I believe in social media for education. As a school leader, I realize the need to be connected to other educators, to learn from them, to validate what we are doing at Hale Kula, and to continue my professional growth. I am also cognizant of sharing positive news about our students and staff with our school community through Facebook and blogs as well as news articles we send to the local newspaper.
Two weeks ago, after breakfast and prior to leaving for school, I checked my Google+ community and read Eric Sheninger's blog, "The End is Only the Beginning" where he shared that he would be leaving New Milford High School for a position at Scholastic with ICLE. Eric is one of the connected principals I follow on Twitter and Google+ and at the time, I was reading his book, Digital Leadership: Changing Paradigms for Changing Times on my Nexus tablet. Like others, I posted a comment congratulating Eric on his decision and added, "Too bad you can't do residencies in Hawaii :-)" Imagine my surprise when Eric responded that he was coming to Hawaii. I asked him, "Is it all play and no work?" to which he replied that he might be able to work something out. Well, of course I had to follow up - this was Eric Sheninger, after all - and despite the short time frame, we were able to schedule a presentation with him today. (Note: When I reflect on how we put this together, I am surprised at my audacity in asking him whether he would give up part of his vacation for us.)
I was a bit nervous; I had convinced principals to attend. Some had to rearrange meetings or miss trainings. Others needed a little more prodding; this is the last week before the new school year starts and they weren't sure they wanted to make the time to listen to someone talking about digital leadership. I didn't really know Eric; I just knew of him. What if his message didn't resonate? What if he didn't connect with the audience?
Well, I didn't have to worry. Eric was great! His experiences, his stories, the research, the slides, and the videos all added up to a presentation with so many high points. We especially saw his pride when he shared news stories about his students at New Milford High School who were doing amazing things using technology as a tool to collaborate, communicate, think critically, and create - essential skills for global citizens. I was astounded by a project, "Let's Make Some Good Art" by Sarah, a sophomore student. Her thoughtful insights and reflections were mature for someone so young, and I am tempted to send the link to education policy makers so they can see the possibilities when we trust our students to use mobile learning devices as a tool to share their learnings.
For me, Eric's presentation was validation that we are on the right track at our school.
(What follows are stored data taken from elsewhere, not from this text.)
r²SCAN gives the (0001) surface of Li2TiTeO6 [R-3] an ionization potential (IP) of 6.9 eV.

RPBE with the computational hydrogen electrode predicts that Ir3Ag on Ir(111) has an ORR overpotential η_ORR of 1.00 V and a hydrogen evolution overpotential of 0.26 V.

r²SCAN+rVV10 predicts that MoH2 [P63mc] has a total magnetic moment per atom of 0.0 μB/atom.

r²SCAN+rVV10 gives cubic ReSeS [F-43m] a total magnetic moment per atom of 0.0 μB/atom.

HSE predicts that trigonal NbIO6 [P312] has a theoretical direct band gap of 3.17 eV.

r²SCAN predicts that AcCuSe2 [Pnma] has a ΔHf of -1.6 eV per atom.

HSE (33% exact exchange) with charged-cell correction predicts that GeO2, doped with 10^15.1 cm⁻³ Al, grown at 1000 °C with anion share 1 and 10^0 bar of hydrogen, annealed at 1000 °C (remark: hydrogen from H2 or its compound with the anion, whichever gives it the lower chemical potential) has an acceptor ionization energy of 0.692 eV.

PBEsol predicts that MoS2: monolayer MoS2 with 1 C and 1 H added, and 3 S removed, structure 90d070 has a total energy change from the initial state of 0.43 eV.

r²SCAN ΔSCF with a full core hole predicts that the F–Si(CH2)–O–Si–H dimer under a strain of +2% has a Si 2p XPS shift of the right-hand atom of 1.13 eV.

GGA-PBE gives a hexagonal AcIr2B2(10-11) slab [P6_222] a γ_surf of 1.3 J/m^2.

RPBE predicts that Pd/Pt/Au(111) at 200 °C has a d-band center of -1.58 eV and an energy of the most favorable exchange with the second layer of -0.06 eV.

r²SCAN+rVV10 gives monoclinic TiO(SO4) [C2/c] a total magnetic moment per atom of 0.0 μB/atom.

r²SCAN gives Si: the Si(001) surface with 1 As, 1 P, 1 Si and 2 H added, structure b2ad48 a total energy change from the initial state of -1.04 eV.

LDA (charged gate) gives Br|Si5|CCH at +2.1% strain with 16×10¹² holes per cm² an electric-field-induced band gap shift of -26 meV, a gate voltage of -2.11 V and a capacitance-equivalent oxide thickness of 1.39 nm.

r²SCAN gives cubic Ir3Ga [Pm-3m] a total magnetic moment per atom of 0.0 μB/atom.

HSE gives rhombohedral CsCaP [R-3m] a theoretical direct band gap of 2.02 eV.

When a random alloy of LaTi0.125Y0.875O3 (space group Pnma) is calculated with r2SCAN+U, the formation energy is -3.8 eV atom⁻¹.
We ran r2SCAN+rVV10 on Pt3MnSe8 (space group #166) and found that its formation energy is -0.5 eV atom⁻¹.
When Mg4TeSe3 (space group #160) is calculated with r2SCAN+rVV10, the formation energy is -1.3 eV atom⁻¹.
When tetradymite (Bi2Te2S) (space group #166) is calculated with r2SCAN+rVV10, the formation energy is -0.3 eV atom⁻¹.
When a random alloy of La0.25Y0.75VO3 (space group P21/c) is calculated with r2SCAN+U, the formation energy is -3.3 eV atom⁻¹.
When 2H-CoAgO2 is calculated with r2SCAN+U, the formation energy is -0.9 eV atom⁻¹.
When a random alloy of ZrGexSi1−xO4 (x = 0.75) (space group #88) is calculated with DFT (r2SCAN), the formation energy is -2.9 eV atom⁻¹.
We ran DFT (r2SCAN) on a random alloy of CaAuxCu1−xIn2 (x = 0.25) (space group #63) and found that its formation energy is -0.5 eV atom⁻¹.
We ran r2SCAN+rVV10 on a random alloy of PdxNi1−xTe2 (x = 0.5) (space group #164) and found that its formation energy is -0.3 eV atom⁻¹.
When La2SiBr2 (space group #164) is calculated with r2SCAN+rVV10, the formation energy is -1.6 eV atom⁻¹.
When a random alloy of Hf0.75Ti0.25O2 (space group P21/c) is calculated with DFT (r2SCAN), the formation energy is -3.7 eV atom⁻¹.
We ran DFT (r2SCAN) on SrP3 (space group C2/m) and found that its formation energy is -0.8 eV atom⁻¹.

We aren't anywhere near New Milford High School, but we are communicating with our community through social media, and students share their learnings using Web 2.0 tools. We've done coding, participated in the Cardboard Challenge, and have started dabbling in Minecraft where student groups created their own community. We share documents, presentations, etc. using Google Drive, and we have a private Google+ community for our teachers to share resources, photos, ideas, ask questions, and discuss concerns. We know we can do more, though, and that will be one of my personal goals for next school year.
At a recent presentation I attended at ISTE, presenter George Couros shared, "We shouldn't be engaging students; we should be empowering them." That, to me, is what we need to strive for as we become digital leaders in a changing world - empowering our staff and our students to ask, "What if?" or "How can I?" or "Why not?" and then supporting them in their efforts and giving them the confidence to learn from their mistakes.
As a school principal, it is my hope that more of my colleagues will see the value of using social media to communicate and to connect with others as part of a personal learning network. Eric Sheninger has planted the seeds with his presentation today; now it is up to us to support each other so we can grow and flourish as digital school leaders and as a school community. Our students are counting on us.